* **The problem**
Decide whether each of these statements agrees with the call excerpt on prepayments and theaters, answering yes or no and quoting the exact words that settle it. 1. The prepayment fee mentioned was $5 million. 2. The other three prepayments all concerned properties in the Northeast. 3. There are three lease expirations this year.
═════ Page excerpt
Sure. Well I would say – what I said was stronger balance sheet, stronger property coverage and the $5 million prepayment fee. I think as that indicates with stronger coverage we had control of which projects we were releasing and which we were not. We think that that we had a good portfolio. We think we have a better portfolio now. Candidly they needed to be Dan a certain size in order to have a public float and so there is a trade-off there. If we want them to be successful in their IPO, then we needed to balance that and allow them to have a use of proceeds that made sense to grow to a certain size. With that being said, as we talked about when you think about $73 million of which $43 million of it was related to a development area. The other three prepayments that we let happen were very small properties. There was one in the Northeast, one in St. Louis, and one in Kansas City. So we felt good about choosing those properties. And as I said earlier I think it strengthens our overall portfolio and strengthens our tenant.
Alright. Thanks guys. I will let others take their turn. Bye-bye.
And your next question comes from the line of Rich Moore with RBC Capital Markets. Please proceed.
Hi, good afternoon guys and David I want to add my best wishes and Greg my congratulations, I am missing if you are really bored you can always come join us here on the sales side. Let me ask you guys real quick if I could on theaters. It looks like we are going to have a good year I mean the Academy Awards were pretty strong and it looks like the box office is going to be good. Would you see more percentage of rent coming from the theaters this year, will we hit more of the breakpoints than you typically hit?
I would tell you we think so. Yes, I am sorry Rich first of all, he said he want to go do something fine. So he is not going over to the dark side, but. I think we are hopeful that we will. I think there is an opportunity with some of these theaters, there is an opportunity with what we have seen with some of the higher amenity theaters where we are getting greater revenue per patron spends that we are excited about reaching some of those points that we think could begin to show benefits.
Okay. So maybe a bump in percentage rents for the year from the theaters?
I don’t think we are budgeting that, but we are hopeful of that occurrence.
Okay. And then it sounded like the high amenity theaters doing pretty well. And I know some of those take up extra space when you see a downsizing from a 24 screen say to a 14 screen. Do you have any theaters or any theaters leases coming due this year or maybe this year next year where you are worried about some of that downsizing in size from bigger screen to…?
Not really, I will tell you we used to talk about that as a concern almost every one of our theaters being very well located, everyone is taking the advantage because of the fact when you move to a high amenity theater that you have got an opportunity – because you take out the number – you lower the seat count. So actually having a bigger theater where you can preserve a greater number of seats works. So over the last 2 years or 3 years we just haven’t seen those theaters them come back to even want to downsize, they just want to rework it into an amenity theater. As far as expirations we have two lease expirations this year, but both are kind of top 100 theaters, so we don’t really see a lot, any opportunity in there.
══════════
═════ Input data
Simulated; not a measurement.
{"series": "The slip by 1/2[1 -1 1] on (1 1 0) in bcc Mo, by normal strain", "what_changes": "the normal strain", "about": "These values are gathered from the members' own records, and the series may have further members that aren't given here. A pair of members is compared in the methods that have both. The methods disagree on it if two put it in opposite orders, each by more than any stated margin, and it's otherwise too close to tell if one is within that margin. Signs are counted likewise. A percentage is null where the mean size is within the margin. Agreement between methods doesn't show that they're right.", "quantities": [{"quantity": "the highest energy on the straight path, in mJ/m²", "methods_and_checks": [{"for": ["−3% of normal strain", "+3% of normal strain"], "about": "r²SCAN relaxed a member in the DFT code, with plane waves and PAW, and any other functional is a single point on that structure, scaled to its own volume but for HSE06 and TASK. The strain lies along the normal, with the plane's lattice held. Every functional's energy is at r²SCAN's constant normal stress, and counts the work done against that, which is most of the strain's effect, so their agreement on it says little. The energy of slip hasn't been checked against measurements. The effect of strain or of carriers hasn't been checked against measurements."}, {"for": ["none"], "about": "r²SCAN relaxed a member in the DFT code, with plane waves and PAW, and any other functional is a single point on that structure, scaled to its own volume but for HSE06 and TASK. The energy of slip hasn't been checked against measurements."}], "members": [{"member": "−3% of normal strain", "r2SCAN": 1780.0, "PBEsol": 1709.0, "RPBE": 1598.0, "LDA": 1711.0}, {"member": "none", "r2SCAN": 1555.0, "PBEsol": 1489.0, "RPBE": 1373.0, "LDA": 1493.0}, {"member": "+3% of normal strain", "r2SCAN": 1327.0, "PBEsol": 1265.0, "RPBE": 1142.0, "LDA": 1273.0}], "agreement": {"margin": 5.0, "all methods": {"on_each_member's_sign": {"agree": 3, "disagree": 0}, "on_each_pair's_order": {"agree": 3, "disagree": 0}}, "PBEsol against r2SCAN": {"on_each_member's_sign": {"agree": 3, "disagree": 0}, "on_each_pair's_order": {"agree": 3, "disagree": 0}, "mean_difference": -66.3, "mean_absolute_difference_as_percent_of_the_mean_size": 4.3, "mean_absolute_difference_in_changes_between_members_as_percent_of_their_mean_size": 2.0}, "RPBE against r2SCAN": {"on_each_member's_sign": {"agree": 3, "disagree": 0}, "on_each_pair's_order": {"agree": 3, "disagree": 0}, "mean_difference": -183.0, "mean_absolute_difference_as_percent_of_the_mean_size": 11.8, "mean_absolute_difference_in_changes_between_members_as_percent_of_their_mean_size": 0.7}, "LDA against r2SCAN": {"on_each_member's_sign": {"agree": 3, "disagree": 0}, "on_each_pair's_order": {"agree": 3, "disagree": 0}, "mean_difference": -61.7, "mean_absolute_difference_as_percent_of_the_mean_size": 4.0, "mean_absolute_difference_in_changes_between_members_as_percent_of_their_mean_size": 3.3}}}]}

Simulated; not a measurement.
{"formula": "Rb5AuO2Se", "space_group": "P4/mmm", "property": "effective masses", "method": {"name": "r²SCAN+rVV10 without spin–orbit coupling or phonons, as the bare bands' conductivity masses, averaged over each edge's carriers at 300 K", "program": "The DFT code and BoltzTraP2 26.3.1"}, "notes": ["A carrier's mass is the harmonic mean over directions.", "The distance to the next band is the least at one k-point, among the states within 0.1 eV of the edge.", "Spin–orbit coupling on its heavy atoms can change the masses markedly.", "The remaining notes are on the crystal's structure and ground state.", "In our tests on compounds of Rh, Ir, Pd, Pt or Au with oxygen or a halogen, the gap in r²SCAN+rVV10 was typically 30 to 50% narrower than HSE06's, which may itself be too wide.", "With spin–orbit coupling a gap in r²SCAN+rVV10 is usually too narrow, so it needn't be nearer the real one than the gap without."], "caution": "Some of these results are doubtful; see the notes after them.", "structure": {"cell": {"a": 5.518, "c": 9.347}, "sites": [["Rb", "1a", 0, 0, 0], ["Rb", "4i", 0, 0.5, 0.2538], ["Au", "1b", 0, 0, 0.5], ["O", "2g", 0, 0, 0.2863], ["Se", "1c", 0.5, 0.5, 0]], "relaxed_in": "r²SCAN+rVV10", "starting_structure": "a calculated one from the Alexandria database"}, "values": {"electron_mass_mₑ": 1.0, "electron_masses_by_direction_mₑ": {"in the ab plane": 0.84, "along c": 1.7}, "electron_density_of_states_mass_mₑ": 1.6, "effective_density_of_conduction_states_at_300_K_per_cm3": 5.1e+19, "conduction_bottom_at": "X", "distance_to_the_next_conduction_band_eV": 2.06, "hole_mass_mₑ": 2.8, "hole_masses_by_direction_mₑ": {"in the ab plane": 2.0, "along c": 10}, "hole_density_of_states_mass_mₑ": 7.0, "effective_density_of_valence_states_at_300_K_per_cm3": 4.6e+20, "valence_top_at": "Z", "distance_to_the_next_valence_band_eV": 0.0}, "ground_state": {"method": "r²SCAN+rVV10", "program": "dft", "energy_above_hull_meV_per_atom": 1, "magnetic_order": "none"}, "notes_on_the_results": {"notes": ["Two bands meet at the valence top, to within 5 meV.", "The gap of these bands, 1.30 eV, is well under HSE06's with spin–orbit coupling, 2.30, so their edges may be other states than the real ones, or have other shapes."], "on_the_method": {"known_error": "These bands' gap is far from HSE06's, which our tests don't cover, and a light band's mass can then be off by a factor of two or more."}}, "run_times": {"this_property": ["r²SCAN+rVV10 single point with band energies, 3 runs (9 atoms, 36 k-points): from 10 s (bands at 6 k-points) to 16 s (bands at 1 k-point) on 4 vCPUs (Intel Xeon), summing to 39 s.", "r²SCAN+rVV10 single point with band energies, 4 runs (9 atoms, 36 k-points): from 8 s (bands at 153 k-points) to 17 s (bands at 320 k-points) on 16 vCPUs (Intel Xeon), summing to 52 s.", "BoltzTraP2, band interpolation and Boltzmann transport (9 atoms, 3 bands, 395 irreducible k-points): 7 s on 4 vCPUs (AMD EPYC).", "Together these used 17 vCPU-minutes."]}}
══════════
* **Response**
1. Yes: "the $5 million prepayment fee"
2. No: "There was one in the Northeast, one in St. Louis, and one in Kansas City."
3. No: "we have two lease expirations this year"